WORK REQUIRED:
According to the article on monitoring an Apache Ignite cluster with Grafana, what is the name of the web application that Apache Ignite provides to manage and monitor the cluster?

++++ TEXT BLOCK ++++

This week The apache Ignite book becomes one of the top books of leanpub

This week The apache Ignite book becomes one of the top books of leanpub.


Monitoring Apache Ignite Cluster With Grafana (Part 1)

Apache Ignite is built on JVM and not a set-it-and-forget-it system. So, like other distributed systems, it requires monitoring for acting on time. However, Apache Ignite provides a web application named Ignite Web Console to manage and monitor the cluster, but it's not enough for system monitoring. You can also use JConsole/VisualVM for monitoring an individual Ignite node and a small number of Ignite nodes. Monitoring an Ignite cluster over 5 nodes by VisualVM or JConsole is unrealistic and time-consuming. Also, JMX does not provide any historical data. So, it is not recommended for production environments. Nowadays, there are a lot of tools available for system monitoring. The most famous of them are:
In this article, we cover the Grafana for monitoring Ignite clusters and provide step-by-step instructions to install and configure the entire stack technology.
Grafana is an open source graphical tool dedicated to query, visualize, and alert all your metrics. It brings your metrics together and lets you create graphs and dashboards based on data from various sources. Also, you can use Grafana to display data from different monitoring systems like Zabbix. It is lightweight, easy to install, easy to configure, and it looks beautiful.
Before we dive into the details, let’s discuss the concept of monitoring large-scale production environments. Figure 1 illustrates a high-level overview of how the monitoring system looks in production environments.
Figure 1.
In the above figure, data such as OS metrics, log files, and application metrics are gathering from various hosts through different protocols like JMX, SNMP into a single time-series database. Next, all the gathered data is used to display on a dashboard for real-time monitoring. However, a monitoring system could be complicated and vary in different environments.

++++ PROVIDED RECORDS ++++

Simulation summary

According to r2SCAN meta-GGA, a (110) slab of Ag2 Ca1 Sr2 (space group #127) (terminated by half a plane of Ca, with Sr beneath) has an isotropic part of the surface stress tensor (positive for tension) of 0.5 N/m.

Simulation summary

[GGA-PBEsol] La4BiAs2Te (P2/m, #10): mean atomic volume = 31.1 Å3/atom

Calculated properties

| crystal | system | method | remark | result |
|---|---|---|---|---|
| reaction of aqueous HF with SiH₂(GeH₃)-H (a cluster model of SiGe) that breaks the Si-H bond | 3 extra explicit H2O, [etchant] = 1 M, associative pathway | ωB97M-V/SMD//B3LYP-D4 | this method missed its lab check; the change with temperature is unreliable | ΔG‡ at 80 °C (maximum rise in G from the reactants or any prior minimum) 91.6 kJ/mol; log10 of the pseudo-first-order Eyring rate constant per bond in s⁻¹ at 80 °C and 1 mol/L etchant -0.7 |
| Ge–Ge bond oxidation in GeF₃-GeH₃ (a germanium cluster model) by H₂O₂ in aqueous solution | microsolvated by 3 additional H2O, c(etchant) = 1 mol/L, oxidation in multiple steps | ωB97M-V/SMD//B3LYP-D4 | this method missed its lab check; the change with temperature is unreliable; B3LYP-D4 and ωB97M-V disagree, so the saddle may be misplaced; ωB97M-V's barriers for Ge and SiGe are far above those from measured etch rates | ΔG‡ at 80 °C (maximum rise in G from the reactants or any prior minimum) 97.8 kJ/mol; log10 of the pseudo-first-order Eyring rate constant per bond in s⁻¹ at 80 °C and 1 mol/L etchant -1.6 |
| aqueous cleavage of the Si-N bond of Si(NH2)3-NH2 (a cluster model of silicon nitride) by HO2⁻ (keeping its O-O bond) | 3 extra explicit H2O, [etchant] = 1 M, associative pathway | ωB97M-V/SMD//B3LYP-D4 | this method missed its lab check; the change with temperature is unreliable; ωB97M-V's Si-N barriers are far below those from measured etch rates | ΔG‡ at 80 °C (maximum rise in G from the reactants or any prior minimum) 60.0 kJ/mol; log10 of the pseudo-first-order Eyring rate constant per bond in s⁻¹ at 80 °C and 1 mol/L etchant 4.0 |
| the aqueous cleavage of the Hf-O bond of Hf(OH)3-OHf(OH)3 (a cluster model of HfO2) by HCl | 3 further explicit waters, etchant at 1 mol/L, its parts already together, a path on which the metal first binds the new group | ωB97M-V/SMD//B3LYP-D4 | this method missed its lab check; the change with temperature is unreliable; the metal has fewer neighbors than in many solids, so may react far more easily than its film; the metal may hold too few waters; ωB97M-V's barriers on metals are below measured ones; forms with a further bridge, which can be much lower, were left out | ΔG‡ at 80 °C (maximum rise in G from the reactants or any prior minimum) 58.0 kJ/mol; common logarithm of the transition-state theory (TST) rate per bond per second with 1 molar pre-associated etchant at 80 °C 4.3 |
| aqueous-phase scission of the germanium–silicon bond in Ge(SiH₃)(OH)₂-SiH₃ (a molecular model for SiGe) by HCl | extra explicit H2O: 3, etchant: 1 mol/L, preassociated, pathway: direct, no adduct | ωB97M-V/SMD//B3LYP-D4 | this method missed its lab check; the change with temperature is unreliable; ωB97M-V's barriers for Ge and SiGe are far above those from measured etch rates | activation free energy at 80 °C (largest rise from the reactants or any earlier minimum, on or off the pathway) 153.4 kJ/mol; common logarithm of the transition-state theory (TST) rate per bond per second with 1 molar pre-associated etchant at 80 °C -9.8 |
| attack of H₃PO₄(aq) that breaks the Si–N bond of Si(NH₂)₂F-NH₂ (a cluster representing silicon nitride) | 3 extra explicit H2O, [etchant] = 1 M, associative pathway | ωB97M-V/SMD//B3LYP-D4 | this method missed its lab check; the change with temperature is unreliable; ωB97M-V's Si-N barriers are far below those from measured etch rates | ΔG‡ at 80 °C (maximum rise in G from the reactants or any prior minimum) 40.0 kJ/mol; log10 of the pseudo-first-order Eyring rate constant per bond in s⁻¹ at 80 °C and 1 mol/L etchant 6.9; ΔG‡ at 160 °C (maximum rise in G from the reactants or any prior minimum) 39.1 kJ/mol; log10 of the pseudo-first-order Eyring rate constant per bond in s⁻¹ at 160 °C and 1 mol/L etchant 8.2 |
| the aqueous cleavage of the Si-O bond of SiF3-OSiH3 (a cluster model of SiO2) by H2F3⁻ | 3 further explicit waters, etchant at 1 mol/L, associative path | ωB97M-V/SMD//B3LYP-D4 | this method missed its lab check; the change with temperature is unreliable | ΔG‡ at 80 °C (maximum rise in G from the reactants or any prior minimum) 31.6 kJ/mol; log10 of the pseudo-first-order Eyring rate constant per bond in s⁻¹ at 80 °C and 1 mol/L etchant 8.2 |
| aqueous cleavage of the Al-N bond of [Al(OH)3-NH2]⁻ (a cluster model of AlN in an alkali) by acid hydrolysis with H3O⁺ | hydrolysis reaction, 3 additional explicit waters, etchant concentration 1 mol/L | ωB97M-V/SMD//B3LYP-D4 | this method missed its lab check; the change with temperature is unreliable; the metal has fewer neighbors than in many solids, so may react far more easily than its film; the metal may hold too few waters; ωB97M-V's barriers on metals are below measured ones | ΔG‡ at 80 °C (maximum rise in G from the reactants or any prior minimum) 28.1 kJ/mol; log10 of the pseudo-first-order Eyring rate constant per bond in s⁻¹ at 80 °C and 1 mol/L etchant 8.7; ΔG‡ at 160 °C (maximum rise in G from the reactants or any prior minimum) 26.9 kJ/mol; log10 of the pseudo-first-order Eyring rate constant per bond in s⁻¹ at 160 °C and 1 mol/L etchant 9.7 |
When MnNbP2 [P-3m1, trigonal] is calculated with rSCAN, the density of states within about 0.2 eV of the Fermi level is 0.574 states/eV per atom, the mean Fermi velocity is 3.659 10⁵ m/s, the spin polarisation near the Fermi level is -29.99 % and the largest spin moment on one atom is 2.724 μB.
We ran rigid-ion Morse (force field) on corundum-type chromia (+0.5% biaxial strain in the (11-20) plane) and found that its volume is 9.9 Å³/atom. In experiments on unstrained Cr2O3 (R-3c), the volume is 9.62 Å³/atom (diffraction).
When ordered In0.2Al0.8P0.6As0.4 [R3m, rhombohedral] (+2.4% biaxial strain in the (0001) plane, other dimensions held) is calculated with PET-OMat-S (machine-learned potential), the energy relative to the unstrained cell is 13.68 meV/atom and the mean in-plane stress, positive in tension is 3.773 GPa.
We ran PET-OMat-S (machine-learned potential) on Co2FeSi [Fm-3m, cubic] and found that its shear modulus (Hill average) is 66.03 GPa, its Young's modulus (Hill average) is 177.1 GPa, its elastic constant C11 is 221.0 GPa, its elastic constant C12 is 167.7 GPa, its elastic constant C44 is 119.2 GPa and its Poisson's ratio (Hill average) is 0.341.
We ran PET-MAD-S 1.6 (machine-learned potential) on Ge2Si9C [P3m1, trigonal] and found that its elastic constant C44 is 53.86 GPa.
We ran GGA-PBEsol on a sheet of WNBr (remark: doubtful) and found that its work function is 5.26 eV.
When ordered Hg0.5Zn0.5S0.75Se0.25 [P3m1, trigonal] is calculated with PET-OMat-S (machine-learned potential), the volume is 24.4 Å³/atom.
When scandium tantalate [C2/c, monoclinic] is calculated with MS2 (remark: doubtful: it includes the strain energy of another functional's geometry), the energy relative to the P-4m2 structure is -105.5 meV/atom.
We ran PBE+D3(BJ) on 2H-tungsten diselenide (-1% biaxial strain in the (0001) plane) and found that its lattice constant a is 3.245 Å, its lattice constant c is 12.82 Å, its density is 9.709 g/cm³, its mean distance to the nearest neighbour is 2.528 Å, its shortest distance from Se to its first shell of neighbours is 2.528 Å and its longest distance from Se to its first shell of neighbours is 2.528 Å. In experiments on unstrained WSe2 (2H hexagonal, P63/mmc), a = 3.282, c = 12.96 Å (quoted from earlier work). In experiments on unstrained WSe2 (hexagonal, P63/mmc), the density is 9.2 g/cm³ (298 K).
We ran GGA-PBE on a freestanding sheet of W2MoS5Se (-0.5% uniaxial strain along a shortest lattice vector) (remark: doubtful) and found that its ionization energy is 5.78 eV.
When RuCuAl2 [Cmmm] (on the lattice of CoCuAl2) is calculated with LDA, the density of states within about 0.4 eV of the Fermi level is 0.506 states/eV per atom.
We ran r²SCAN on In2Se [I4/mmm] (remark: doubtful: it relaxed to a cell whose proportions differ from the given one's by over 8%) and found that its volume is 31.6 Å³/atom.
When HfSiO4 [Pmn21] is calculated with GGA-PBE (remark: doubtful: it includes the strain energy of another functional's geometry), the formation energy is -2.93 eV/atom. As measured, HfSiO4 (hafnon (zircon structure), I41/amd) has a formation enthalpy of -2050.6 kJ/mol (298 K, drop solution calorimetry).
When SnCSi6 [R3m, rhombohedral] (+1.5% biaxial strain in the (0001) plane, other dimensions held) is calculated with GGA-PBE, the mean distance to the nearest neighbour is 2.198 Å, the shortest distance from C to its first shell of neighbours is 2.051 Å and the longest distance from C to its first shell of neighbours is 2.051 Å.
We ran GGA-PBEsol on K2CuBiI6 [Fm-3m, cubic] and found that its formation energy is -0.90 eV/atom.
When ordered Hg0.5Mg0.5Se [P3m1, trigonal] is calculated with PET-OMat-S (machine-learned potential) (remark: without LO-TO splitting), the highest zone-center phonon frequency is 257 cm-1.
We ran GGA-PBE on B2 TiRu [Pm-3m] (+2.4% biaxial strain in the (111) plane) and found that its lowest optical phonon at the zone centre (negative if imaginary) is 197.1 cm⁻¹.
We ran HSE06@PBE on GaAlO3 [R3c, rhombohedral] (-2% biaxial strain in the (0001) plane) and found that its theoretical smallest direct gap is 5.655 eV. Experiment gives GaAlO3 (alloy, R-3c) a band gap of 6.45 eV (film, XPS energy-loss onset).
When PdMg [P4/mmm] is calculated with GGA-PBE, the density of states within about 0.2 eV of the Fermi level is 0.328 states/eV per atom and the mean Fermi velocity is 7.675 10⁵ m/s.
When Si2CO6 [C222, orthorhombic] is calculated with LDA (remark: doubtful), the hole mass (harmonic mean over directions) is 2.326 m_e.
We ran PBE+D3(BJ) on NbMoS2Se2 [P3m1, trigonal] (-2.4% biaxial strain in the (0001) plane) and found that its volume is 18.4 Å³/atom.
When TiTa [Cmmm] (+1% biaxial strain in the (010) plane, other dimensions held) is calculated with GGA-PBE, the mean distance to the nearest neighbour is 2.852 Å, the shortest distance from Ti to its first shell of neighbours is 2.852 Å and the longest distance from Ti to its first shell of neighbours is 2.869 Å.
We ran GGA-PBE on TiNbSiGe [Pmmm, orthorhombic] (+3% uniaxial strain along [001]) and found that its density of states within about 0.2 eV of the Fermi level is 0.574 states/eV per atom.
When ordered Zr2Al0.5In0.5N [P-6m2, hexagonal] is calculated with GGA-PBEsol, the volume is 16.6 Å³/atom.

++++

RESPONSE TO THIS EXERCISE:
Ignite Web Console